### Exercise text
● ● ●
Benny Halevy June 1, 2011, 6:56 p.m. UTC | #4
On 2011-06-01 19:01, Fred Isaman wrote:
> On Wed, Jun 1, 2011 at 10:51 AM, Benny Halevy <bhalevy@panasas.com> wrote:
>> On 2011-06-01 17:44, Weston Andros Adamson wrote:
>>>
>>> On Jun 1, 2011, at 1:47 AM, Boaz Harrosh wrote:
>>>
>>>> On 06/01/2011 06:18 AM, Weston Andros Adamson wrote:
>>>>> Use nfs_generic_pg_test instead of pnfs_generic_pg_test.
>>>>>
>>>>> This fixes the BUG at fs/nfs/write.c:941 introduced by
>>>>> 89a58e32d9105c01022a757fb32ddc3b51bf0025.
>>>>>
>>>>> I was able to trigger this BUG reliably using pynfs in pnfs mode,
>>>>> by using dd(1) to write many small blocks.
>>>>>
>>>>> Signed-off-by: Weston Andros Adamson <dros@netapp.com>
>>>>> ---
>>>>> Fix proposed by Trond.
● ● ●
### What the task asks
Answer these from the mailing list thread above:
1. On what date and at what time did Fred Isaman write his message?
2. In which file and at which line is the BUG that the change fixes?
3. Who proposed the fix?
● ● ●
Relaxed structures: LiO2

Films of LiO2 with (001) faces were cut to different thicknesses. Each has the bulk's composition, and bare surfaces. The in-plane lattice was held at the bulk's, and all atoms relaxed.

LiO2 (Pbca), relaxed in r2SCAN (VASP):
{"group": "Pbca", "cell": {"a": 5.117, "b": 5.946, "c": 7.373}, "sites": [["Li", "8c", 0.0869, 0.1993, 0.119], ["O", "8c", 0.0863, 0.5051, 0.8365], ["O", "8c", 0.2428, 0.0417, 0.477]]}

LiO2 (Pbca), relaxed in HSE06 (VASP):
{"group": "Pbca", "cell": {"a": 5.19, "b": 5.964, "c": 7.374}, "sites": [["Li", "8c", 0.0855, 0.1978, 0.1208], ["O", "8c", 0.0859, 0.5076, 0.8406], ["O", "8c", 0.2355, 0.0395, 0.4799]]}

The (001) surface of LiO2 (Pbca), 3.7 Å film, relaxed in r2SCAN (VASP):
12
Lattice="5.1189 0 0 0 5.9437 0 0 0 15.3901" pbc="T T F"
O 2.885 0.029 6.435
O 4.793 3.001 6.435
O 3.817 0.005 7.412
O 3.861 2.976 7.412
Li 0.014 1.455 7.636
Li 2.546 4.427 7.636
Li 2.573 1.517 7.754
Li 5.105 4.488 7.754
O 1.258 2.967 7.978
O 1.301 5.939 7.978
O 0.326 2.943 8.955
O 2.234 5.915 8.955

The (001) surface of LiO2 (Pbca), 3.7 Å film, relaxed in PBEsol (Quantum ESPRESSO):
12
Lattice="5.1295 0 0 0 5.989 0 0 0 15.3901" pbc="T T F"
O 2.906 0.02 6.448
O 4.788 3.015 6.448
O 3.821 0.004 7.437
O 3.873 2.999 7.437
Li 0.014 1.467 7.648
Li 2.55 4.461 7.648
Li 2.579 1.528 7.742
Li 5.115 4.522 7.742
O 1.256 2.99 7.953
O 1.309 5.985 7.953
O 0.341 2.974 8.942
O 2.223 5.969 8.942

The (001) surface of LiO2 (Pbca), 3.7 Å film, relaxed in HSE06 (VASP):
12
Lattice="5.1949 0 0 0 5.9607 0 0 0 15.3901" pbc="T T F"
O 2.971 0.015 6.471
O 4.821 2.996 6.471
O 3.848 0.004 7.472
O 3.944 2.985 7.472
Li 0.008 1.448 7.652
Li 2.605 1.532 7.738
Li 2.59 4.429 7.652
Li 5.187 4.513 7.738
O 1.251 2.976 7.918
O 1.347 5.957 7.918
O 0.374 2.965 8.92
O 2.224 5.945 8.92

The (001) surface of LiO2 (Pbca), 7.4 Å film, relaxed in r2SCAN (VASP):
24
Lattice="5.1189 0 0 0 5.9437 0 0 0 19.0714" pbc="T T F"
O 2.811 0.037 6.461
O 4.868 3.009 6.461
Li 0.324 1.254 7.062
Li 2.236 4.226 7.062
O 3.713 0.196 7.427
O 3.966 3.168 7.427
O 1.321 2.739 7.899
O 1.238 5.711 7.899
Li 3.006 1.726 8.548
Li 4.672 4.698 8.548
O 0.478 2.964 8.932
O 2.081 5.935 8.932
O 3.038 2.964 10.139
O 4.641 5.935 10.139
Li 0.446 1.726 10.524
Li 2.113 4.698 10.524
O 3.881 2.739 11.172
O 3.798 5.711 11.172
O 1.153 0.196 11.644
O 1.406 3.168 11.644
Li 2.883 1.254 12.009
Li 4.795 4.226 12.009
O 0.251 0.037 12.61
O 2.308 3.009 12.61

The (001) surface of LiO2 (Pbca), 7.4 Å film, relaxed in PBEsol (Quantum ESPRESSO):
24
Lattice="5.1295 0 0 0 5.989 0 0 0 19.0714" pbc="T T F"
O 2.838 0.004 6.48
O 4.856 2.999 6.48
Li 0.331 1.256 7.067
Li 2.234 4.251 7.067
O 3.721 0.199 7.452
O 3.973 3.194 7.452
O 1.311 2.759 7.893
O 1.254 5.754 7.893
Li 3.017 1.752 8.56
Li 4.678 4.747 8.56
O 2.078 0.018 8.929
O 0.487 3.013 8.929
O 4.643 0.018 10.142
O 3.052 3.013 10.142
Li 0.452 1.752 10.511
Li 2.113 4.747 10.511
O 3.876 2.759 11.178
O 3.818 5.754 11.178
O 1.157 0.199 11.619
O 1.408 3.194 11.619
Li 2.896 1.256 12.005
Li 4.798 4.251 12.005
O 0.273 0.004 12.592
O 2.291 2.999 12.592

The (001) surface of LiO2 (Pbca), 11.0 Å film, relaxed in r2SCAN (VASP):
36
Lattice="5.1189 0 0 0 5.9437 0 0 0 22.7528" pbc="T T F"
O 2.843 0.076 6.444
O 4.835 3.048 6.444
Li 0.343 1.293 7.022
Li 2.216 4.265 7.022
O 3.734 0.252 7.419
O 3.944 3.223 7.419
O 1.301 2.782 7.88
O 1.258 5.754 7.88
Li 2.995 1.791 8.542
Li 4.683 4.763 8.542
O 2.105 0.041 8.909
O 0.454 3.013 8.909
O 4.68 0.03 10.165
O 2.998 3.002 10.165
Li 0.453 1.789 10.499
Li 2.107 4.76 10.499
O 3.803 2.725 11.198
O 3.876 5.697 11.198
O 1.243 0.247 11.555
O 1.316 3.219 11.555
Li 3.012 1.183 12.254
Li 4.666 4.155 12.254
O 2.121 2.942 12.587
O 0.439 5.913 12.587
O 4.664 2.931 13.844
O 3.014 5.903 13.844
Li 0.436 1.181 14.211
Li 2.124 4.153 14.211
O 3.86 0.19 14.873
O 3.818 3.162 14.873
O 1.175 2.72 15.334
O 1.385 5.692 15.334
Li 2.903 1.679 15.731
Li 4.775 4.651 15.731
O 0.284 2.896 16.308
O 2.276 5.867 16.308

The (001) surface of LiO2 (Pbca), 11.0 Å film, relaxed in HSE06 (VASP):
36
Lattice="5.1949 0 0 0 5.9607 0 0 0 22.7528" pbc="T T F"
O 4.868 2.969 6.485
O 2.924 5.949 6.485
Li 0.305 1.229 7.042
Li 2.293 4.209 7.042
O 3.788 0.204 7.447
O 4.004 3.184 7.447
O 1.253 2.765 7.823
O 1.344 5.745 7.823
Li 3.039 1.771 8.555
Li 4.753 4.751 8.555
O 2.114 0.044 8.878
O 0.483 3.025 8.878
O 4.768 0.036 10.188
O 3.025 3.017 10.188
Li 0.502 1.794 10.484
Li 2.096 4.774 10.484
O 3.821 2.749 11.202
O 3.971 5.729 11.202
O 1.224 0.231 11.551
O 1.374 3.212 11.551
Li 3.099 1.186 12.269
Li 4.693 4.167 12.269
O 2.17 2.944 12.565
O 0.427 5.925 12.565
O 4.712 2.936 13.875
O 3.08 5.916 13.875
Li 0.442 1.21 14.198
Li 2.156 4.19 14.198
O 3.851 0.216 14.93
O 3.941 3.196 14.93
O 1.191 2.777 15.305
O 1.406 5.757 15.305
Li 2.902 1.751 15.711
Li 4.89 4.732 15.711
O 2.27 0.012 16.268
O 0.327 2.992 16.268

As -9.898 4.367 10.095
As -4.356 9.908 10.104
Al -14.323 8.514 11.177
Al -8.52 14.31 11.185
Al -5.68 5.677 11.337
Al -11.395 11.386 11.276
Al -8.526 8.547 11.461
As -12.903 9.936 12.568
As -9.941 12.892 12.573
As -15.619 12.737 12.703
As -12.743 15.613 12.716
As -9.881 7.184 13.012
As -7.176 9.9 13.028
As -10.628 10.623 15.308
As -12.543 12.531 15.424
As -15.186 15.189 15.536
Ca -8.656 8.576 16.165

A periodic cell (Al26As27Ca, charge +1), relaxed in HSE06:
54
Lattice="-8.5181 0 8.5181 0 8.5181 8.5181 -8.5181 8.5181 0" pbc="T T T"
Al -5.74 3.061 2.795
Al -2.966 0.38 2.95
Al -8.607 5.676 3.055
As -4.267 4.376 4.258
As -7.121 7.16 4.295
As -9.923 10.087 4.364
Al -5.525 0.283 5.519
Al -2.803 3.062 5.731
Al -11.29 5.604 5.737
Al -5.724 5.71 5.713
Al -8.539 8.558 5.718
As -7.111 4.226 7.101
As -9.928 7.103 7.109
As -4.308 7.161 7.108
As -7.133 10.018 7.118
As -12.683 10.051 7.093
As -9.879 13.044 7.178
Al -14.023 5.7 8.438
Al -8.523 5.644 8.514
Al -11.326 8.551 8.503
Al -5.732 8.559 8.525
Al -14.319 11.225 8.527
Al -8.533 11.465 8.521
Al -3.064 5.682 8.599
Ca -8.554 16.026 8.55
As -15.746 9.743 9.828
As -9.94 4.238 9.931
As -7.118 7.103 9.918
As -12.751 7.158 9.925
As -9.922 10.001 9.915
As -4.378 10.09 9.908
As -12.881 12.632 9.926
As -7.187 13.038 9.87
As -10.535 15.419 10.53
Al -17.009 11.263 11.247
Al -5.744 5.605 11.28
Al -11.33 5.716 11.322
Al -14.238 8.569 11.323
Al -8.51 8.551 11.317
Al -11.384 11.324 11.379
As -9.934 7.16 12.742
As -7.1 10.049 12.675
As -15.625 12.673 12.692
As -12.711 15.474 12.703
As -12.788 9.896 12.78
As -9.933 12.632 12.876
Al -8.443 5.703 14.011
Al -11.331 8.57 14.232
Al -14.184 11.34 14.174
Al -8.536 11.222 14.313
As -15.115 15.469 15.107
As -12.704 12.672 15.616
As -9.836 9.741 15.74
Al -11.255 11.263 16.999

A periodic cell (Al26As27Ca, charge -1), relaxed in HSE06:
54
Lattice="-8.5181 0 8.5181 0 8.5181 8.5181 -8.5181 8.5181 0" pbc="T T T"
As -7.112 7.11 4.244
As -9.953 9.951 4.246
As -4.269 4.277 4.251
Al -2.846 2.85 5.677
Al -5.693 5.696 5.676
Al -8.532 8.525 5.667
As -7.103 4.265 7.091
As -9.95 7.102 7.09
As -4.261 7.108 7.097
As -12.794 9.95 7.088
As -7.105 9.946 7.092
As -9.945 12.801 7.095
Al -5.689 2.846 8.531
Al -8.526 5.677 8.514
Al -2.883 5.654 8.538
Al -11.373 8.525 8.508
Al -5.681 8.523 8.519
Al -8.527 11.37 8.512
Ca -8.516 16.917 8.565
As -9.95 4.268 9.938
As -12.797 7.112 9.928
As -7.101 7.099 9.938
As -9.946 9.946 9.934
As -4.264 9.952 9.938
As -12.8 12.758 9.925
As -7.111 12.803 9.929
As -15.51 10.069 10.051
As -10.129 15.445 10.114
Al -11.362 5.701 11.348
Al -5.696 11.367 11.349
Al -8.509 2.85 11.354
Al -8.52 8.523 11.36
Al -2.875 8.507 11.377
Al -14.194 8.556 11.365
Al -11.372 11.359 11.365
Al -14.199 14.185 11.361
Al -8.556 14.167 11.392
As -9.942 7.11 12.782
As -12.777 9.928 12.784
As -7.103 9.949 12.781
As -15.637 12.765 12.764
As -9.934 12.752 12.799
As -12.787 15.629 12.778
Al -5.671 8.505 14.175
Al -11.36 8.552 14.2
Al -14.195 11.362 14.187
Al -8.545 11.352 14.207
Al -17.018 14.181 14.166
Al -11.371 14.183 14.19
As -10.033 10.038 15.53
As -15.471 15.473 15.456
As -12.766 12.758 15.628
Al -11.356 11.356 17.015
Al -14.175 14.177 17.001

A periodic cell (Al26As27Ca, net moment 1 μB), relaxed in HSE06:
54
● ● ●
### Exercise response
1. 2011-06-01 19:01
2. fs/nfs/write.c, line 941
3. Trond